The worst were the ‘official’ CP and Militant, who basically sided with the British state by obstructing any attempts to build a solidarity movement within the British working class and repeating imperialist propaganda about the republican movement. In fact the ‘official’ CP acted in no small part as the actual agent of the British state in terms of TUC policies it pursued within the six counties. The SWP and IMG did their bit more by just simply abandoning any serious prioritising of Irish solidarity work.

I recall living in London at the time of the 1981 hunger strikes. One weekend there would be 250,000 people in Hyde Park protesting about non-existent nuclear wars on the basis of middle class pacifist politics. The British far left would be there in their thousands, selling their papers and promoting their own special brand of militant pacifism. The next week there would be a national march in support of the hunger strikers with a few hundred people – a thousand at most – in attendance and the far left notable mainly for its absence.

Basically, the bulk of the Brit left let the British government kill the hunger strikers without doing a damn thing. Building the Campaign for Nuclear Disarmament was the soft option and never challenged anything about British people’s attachment to the British nation-state and capitalist ideology. Organising real solidarity around Ireland was hard and not likely to result in immediate large gains in recruitment and paper sales. And it meant challenging trade union politics as a form of bourgeois ideology.

Of course, Marx and Engels had championed Irish freedom and argued that, as long as British workers remained tied to the apron-strings of the British bourgeoisie in Ireland, they would never attain real class consciousness or achieve anything significant in Britain itself. Lenin was devastating about the record of the British left of his day in relation to Ireland. The Bolsheviks ensured that one of the conditions of membership of the Third International was that if a party was in an imperialist country and there was a national liberation struggle going on against your government you had to provide it with material support. Trotsky declared that any British socialist who refused to provide full support for the struggle in Ireland (and India and Egypt) deserved to be branded with infamy, if not with an actual bullet.

Sadly, the great Marxists had sown dragons’ teeth and, in Britain, harvested chickens.

Betrayal

At the end of the day, the republican movement and its struggle capitulated in the context of having been abandoned long beforehand by the bulk of the British left and in the context of the collapse of both the supposedly collectivist Soviet Union and most other national liberation struggles. What is remarkable is not the betrayal of the republican leadership – as pitiful and dishonest as that has been – but the duration of the struggle in Ireland, given the real, material difficulties it faced.

However, the betrayal within Ireland also points up the weakness of a national liberation struggle which does not transcend the political limitations of radical nationalism. It shows that the period in which national liberation struggles could be taken at least to the achievement of independence and some radical social changes by radical nationalist leaderships is over. Only a conscious, revolutionary socialist movement can develop and maintain the politics, strategy and tactics necessary to prosecute a struggle for national liberation with any serious hope of success.

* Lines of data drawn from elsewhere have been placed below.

Tetragonal La2Pt4AlGeSi2 from first principles

La2Pt4AlGeSi2 was modelled from LaPt2GeSi (P4/nmm; itself made from LaPt2Ge2 by substitution) by making a 1 + 1 superlattice of Ge and Al (100) planes (on the ordered crystal's own axes).

We optimised the atoms and lattice with plane-wave PBE in VASP, keeping the symmetry. For comparison we relaxed it with the machine-learned potential MACE-MPA-0.

Computing times, on virtual CPUs of a shared server
Method | k-points | One run
PBE (VASP) | 7×7×3 | not given
MS2 (GPAW) | 7×7×3 | 6.3 min on 4 CPUs
MACE-MPA-0 | n/a | under 1 s on 1 CPU
One run is the wall time to compute the 10-atom cell from scratch, at fixed geometry with those k-points, plus any analysis of its bands, orbitals and charges, which differs between methods.

The density of states is a broadened average over interpolated bands, and can be 20% or more from the value at the Fermi level itself.

The crystal is tetragonal (P4mm). Its primitive cell in POSCAR format:
La2Pt4AlGeSi2
1.0
-4.3656 0 0
0 0 -4.3656
0 -10.046 0
Si Al Ge La Pt
2 1 1 2 4
Direct
0.5 0.5 0.5006
0 0 0.5006
0.5 0 0.8686
0 0.5 0.1334
0.5 0 0.2588
0 0.5 0.7378
0.5 0.5 0.9995
0 0 0.9995
0.5 0 0.6142
0 0.5 0.387

At 0 K, MACE-MPA-0 finds no imaginary vibration in a supercell of 40 atoms.

Property | PBE | MACE-MPA-0
Formation energy (eV/atom) | −1.075 | −1.085
Volume per atom (Å³) | 19.15 | 19.23
Bulk modulus (GPa) | n/a | 112
Density of states within 0.4 eV of E_F (states/eV per atom) | 0.53 | n/a

It has no band gap in PBE.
Computed properties of Hf2Ir3Ni3 (Pmmm)

The starting structure is a calculated one from the Alexandria database (agm005574167).

VASP relaxed the cell in r2SCAN, with PBE PAW potentials (Ni, Hf_pv, Ir), a 450 eV cutoff, Gaussian smearing of 0.1 eV. A copy was also relaxed with the machine-learned potential MACE-MPA-0.

Computing times, on virtual CPUs of a shared Intel Xeon server
Method | k-points | One run
r2SCAN (VASP) | 9×9×5 | not given
r2SCAN (GPAW) | 9×9×5 | 5.1 min on 8 CPUs
MS-PBEl (VASP) | 9×9×5 | not given
MACE-MPA-0 | n/a | under 1 s on 1 CPU
One run is the wall time to compute the 8-atom cell from scratch, at fixed geometry with those k-points, plus any analysis of its bands, orbitals and charges, which differs between methods.

The properties listed below are for a state with no moment on Ni. The density of states is a broadened average over interpolated bands, and can be 20% or more from the value at the Fermi level itself.

The crystal is orthorhombic (Pmmm). Its primitive cell in extended XYZ format, in Å:
8
Lattice="0 -3.853 0 0 0 3.8688 -7.561 0 0" pbc="T T T"
Ni 0 -1.927 0
Ni -1.878 -1.927 1.934
Ni -5.683 -1.927 1.934
Hf -1.859 0 0
Hf -5.702 0 0
Ir -3.781 -1.927 0
Ir 0 0 1.934
Ir -3.781 0 1.934

Property | r2SCAN | MACE-MPA-0
Formation energy (eV/atom) | −0.691 | −0.663
Volume per atom (Å³) | 14.09 | 14.47
Bulk modulus (GPa) | n/a | 221
Density of states at E_F (states/eV per atom) | 0.80 | n/a

It has no band gap in r2SCAN, and the states at the Fermi level are mainly Ni d and Ir d.

At 0 K, MACE-MPA-0 finds no imaginary vibration in a supercell of 32 atoms.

Computed properties of TiTaCo4Ir2 (Pmm2)

This crystal was derived from TiTaCo4Pt2 (Pmm2; itself made from TiCo3 by substitution) by replacing Pt by Ir.

Structure relaxed by PBEsol in the program VASP. Relaxed separately: the machine-learned potential PET-OMat-S.

Computing times, on virtual CPUs of a shared AMD EPYC server
Method | k-points | One run
PBEsol (VASP) | 9×9×5 | not given
r2SCAN (our DFT code) | 9×9×5 | 2.9 min on 1 CPU
PET-OMat-S | n/a | under 1 s on 1 CPU
PBEsol+DMFT (w2dynamics) | 10×10×6 | not given
One run is the wall time to compute the 8-atom cell from scratch, at fixed geometry with those k-points, plus any analysis of its bands, orbitals and charges, which differs between methods. DMFT's k-points and times are for primitive cells, which can have fewer atoms, and one run covers its bands and all the iterations of its loop.

The anisotropy is the energy with the spins across an axis, as a mean over such directions, less that with them along it. Here that axis is the orthorhombic axis of 7.23 Å. It is the spin-orbit part alone, with no dipolar or shape energy, for a perfectly ordered crystal at 0 K, from the magnetic force theorem on a finer k-mesh than the one listed (in the first method, 17×17×9). In tests on 17 metals, PBEsol gave the measured sign for 16, but came within a factor of two for only 10. The spins were started parallel, and another order may lie lower.

data_TiTaCo4Ir2
_symmetry_space_group_name_H-M 'Pmm2'
_symmetry_Int_Tables_number 25
_cell_length_a 3.701
_cell_length_b 3.713
_cell_length_c 7.232
_cell_angle_alpha 90
_cell_angle_beta 90
_cell_angle_gamma 90
loop_
_atom_site_label
_atom_site_fract_x
_atom_site_fract_y
_atom_site_fract_z
Ti1 0 0 0.4915
Co1 0.5 0 0.2602
Co2 0 0.5 0.2608
Co3 0.5 0.5 0.493
Co4 0 0.5 0.7418
Ta1 0 0 0.008
Ir1 0.5 0.5 0.0087
Ir2 0.5 0 0.7359

Property | Method and value
Formation energy (eV/atom) | PBEsol gives −0.409, PET-OMat-S gives −0.393
Spin moment per atom (μB) | PBEsol gives 0.09
Volume per atom (Å³) | PBEsol gives 12.42, PET-OMat-S gives 12.90
Magnetocrystalline anisotropy (positive for an easy axis), in meV/atom | PBEsol gives −0.013

It has no band gap in PBEsol, and the states at the Fermi level are mainly Co d. BEEF-vdW in the program VASP disagrees on the spin moment per atom, giving 0.31 μB. The hybrid HSE06 in our DFT code has no result, as its electronic state failed the program's own checks. The hybrid HSEsol in our DFT code has no result, as its electronic state failed the program's own checks. Dynamical mean-field theory (PBEsol+DMFT in w2dynamics; U = 7.3 eV and J = 0.88 eV on Co d; U = 3.7 eV and J = 0.57 eV on Ti d) describes the paramagnet at 600 K. Such results depend on U and J. The paramagnet is a Fermi liquid. It has a mass enhancement of 1.5 and no large unscreened d moment.

At 0 K, PBEsol in our DFT code finds no imaginary vibration at the zone centre.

In Ireland, that places a huge burden on the Irish Republican Socialist Party and on other revolutionary republicans and socialists, including former members of the republican movement who left over the Good Friday agreement and leadership betrayal generally.

It seems to me that what is urgently needed are ways to get the dispersed genuine revolutionary forces – not the gas-and-water socialists Connolly denounced – in Ireland talking together and trying to develop a partyist culture among them, based on a Connolly-type politics for the Ireland of the 21st century.